There are two general themes when talking about [a]synchrony, interaction and behavior. Interaction is fairly easy to observe. If a function or method call blocks to wait for the expected response, then this is a synchronous interaction. Core NATS request-reply as well as (the default) JetStream publish API (which uses request-reply internally) both block and wait for a reply. In the case of core NATS this would be a reply from the subscriber of the subject and with JetStream, an ack that the message was written to a stream.

There is also an async JS publish (PublishAsync in the Go client) which immediately returns with a PubAckFuture which will eventually be populated with the acknowledgment or error. This may be the preferred API when publishing in a tight loop and you just want to wait until the end to check if all outstanding writes were completed via PublishAsyncCompleted().

Working with synchronous code is often easier to understand, however this asynchronous model of a future (there are other programming models), is fairly straightforward to understand since you can choose to get the ack/error info at a later point in the program. The asynchrony enables other progress to still make progress in lieu of the network call to NATS.

That said, if a successful acknowledgement of the publish is required and other operations depend on this success, then order does in fact matter unless you've considered a local compensating action if a publish error occurs. Choosing the right interaction model highly depends on local dependencies in your code and comfort with dealing with errors, i.e. non-happy-path coding.

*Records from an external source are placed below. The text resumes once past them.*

DFT results

Q: What does DFT-PBE give for monoclinic Ag2PbO2 (silver plumbite) (C2/c) (ε_biax = -4.5% in the (001) plane)?
A: The volume is 17.8 Å³/atom.
Experimentally, unstrained Ag2PbO2 (C2/c) has a volume of 17.34 Å³/atom (diffraction).

Q: What does PET-OMat-S (machine-learned potential) give for hexagonal NbCrN2 (P-6m2)?
A: The shear modulus (Hill average) is 165.2 GPa, the Young's modulus (Hill average) is 410.0 GPa, the elastic constant C11 is 460.3 GPa, the elastic constant C12 is 148.5 GPa, the elastic constant C13 is 127.2 GPa and the elastic constant C33 is 670.6 GPa.

Q: What does DFT-PBEsol give for trigonal ordered Mg0.5Zn0.5O (P3m1) (ε_biax = +1% in the (0001) plane)?
A: The volume is 12.0 Å³/atom.

Q: What does DFT (r2SCAN) give for monoclinic VMn3P4O16 (Pm)?
A: The largest spin moment on one atom is 4.380 μB.

Q: What does DFT (LDA) give for Al2AsBi (R3m)?
A: The lowest optical phonon at the zone centre (negative if imaginary) is 47.03 cm⁻¹.

Q: What does PBE+D3(BJ) give for orthorhombic CdZnH2F2 (Cmmm) (remark: doubtful)?
A: The hole mass (harmonic mean over directions) is 0.640 m_e.

Q: What does PET-OMAD-S (machine-learned potential) give for tetragonal ordered Hf0.75Zr0.25O2 (P-4m2) (ε_biax = -1.2% in the (001) plane)?
A: The volume is 10.7 Å³/atom.

Q: What does DFT-PBEsol give for cubic Na2RbBiI6 (Fm-3m)?
A: The volume is 52.0 Å³/atom.

Task: estimate the DFT-PBEsol result for a 2D slab of ZrNCl (zirconium chloronitride) (uniaxial ΔL/L_0 = +1.5% along the in-plane direction orthogonal to a shortest lattice vector).
Answer: energy relative to the unstrained cell 1.474 meV/atom and uniaxial stress, positive in tension 1.877 N/m

Q: What does DFT-PBE give for Pb3Zr2TiO9 (Amm2) (-1.5% biaxial strain in the (001) plane, other dimensions held)?
A: The mean distance to the nearest neighbour is 2.058 Å, the shortest distance from Zr to its first shell of neighbours is 1.988 Å and the longest distance from Zr to its first shell of neighbours is 2.258 Å.

Q: What does PET-OMAD-S (machine-learned potential) give for Ga3V3N8 (P-6)?
A: The shear modulus (Hill average) is 41.41 GPa, the Young's modulus (Hill average) is 114.2 GPa, the elastic constant C11 is 208.2 GPa, the elastic constant C12 is 136.1 GPa, the elastic constant C13 is 113.7 GPa and the elastic constant C33 is 277.1 GPa.

Task: estimate the DFT (r2SCAN) result for tetragonal MnO (manganese monoxide) (I-4m2).
Answer: net moment 0.00 μB/atom

Task: estimate the revPBE+D3(BJ) result for Ga2NP (P3m1).
Answer: volume 15.9 Å³/atom

Q: What does DFT-PBEsol give for gamma-SnF2 (P41212) (+3% uniaxial strain along [001])?
A: The volume is 17.7 Å³/atom.
Experiment gives unstrained SnF2 (P212121) a volume of 18.11 Å³/atom (diffraction).

Task: estimate the DFT-PBEsol result for Ba2FeNbO6 (P4/mmm) (remark: not the ground state).
Answer: transverse speed of sound in a polycrystal 3.659 km/s and elastic Debye temperature 513.3 K

Task: estimate the MACE-MPA-0 (machine-learned potential) result for tetragonal MnCoSn4 (I422).
Answer: volume 19.5 Å³/atom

The second kind of asynchrony is the behavior of the service the client is interacting with. With NATS, a service is ultimately a subscriber that receive a message and does something with it. If a client is expecting a reply, the service could either do the work (synchronously) and then reply or queue the work and reply that it received the message only (implying the work will be handled later). Obviously the semantics here are different since in the later case, the result/output/effect has not happened yet.

The reason these two synchrony models are distinguished is because the client could still make a synchronous request to a service that handles the message asynchronously. The client would still block on the network interaction, but not for the time to do the work. For those familiar with HTTP, this is similar to the 202 Accepted status code. In both cases, any kind of follow-up interaction by the client needs to be defined. For NATS this could be a unique subject to subscribe to for a future message the service will publish to when the work is done. Alternately, it may be assumed the effect will be observed in some future query interaction.

The combination of an async interaction by the client and async behavior by the service, would result in a future being returned that, when resolved, indicates the message was accepted and will be done later.

Knowing which interaction type to use and/or whether your service should be implemented with async behavior/handling, depends on a variety of factors. However, generally it is easier to start with a synchronous model to get things working and refactor to an asynchronous model where necessary to satisfy latency or scale requirements.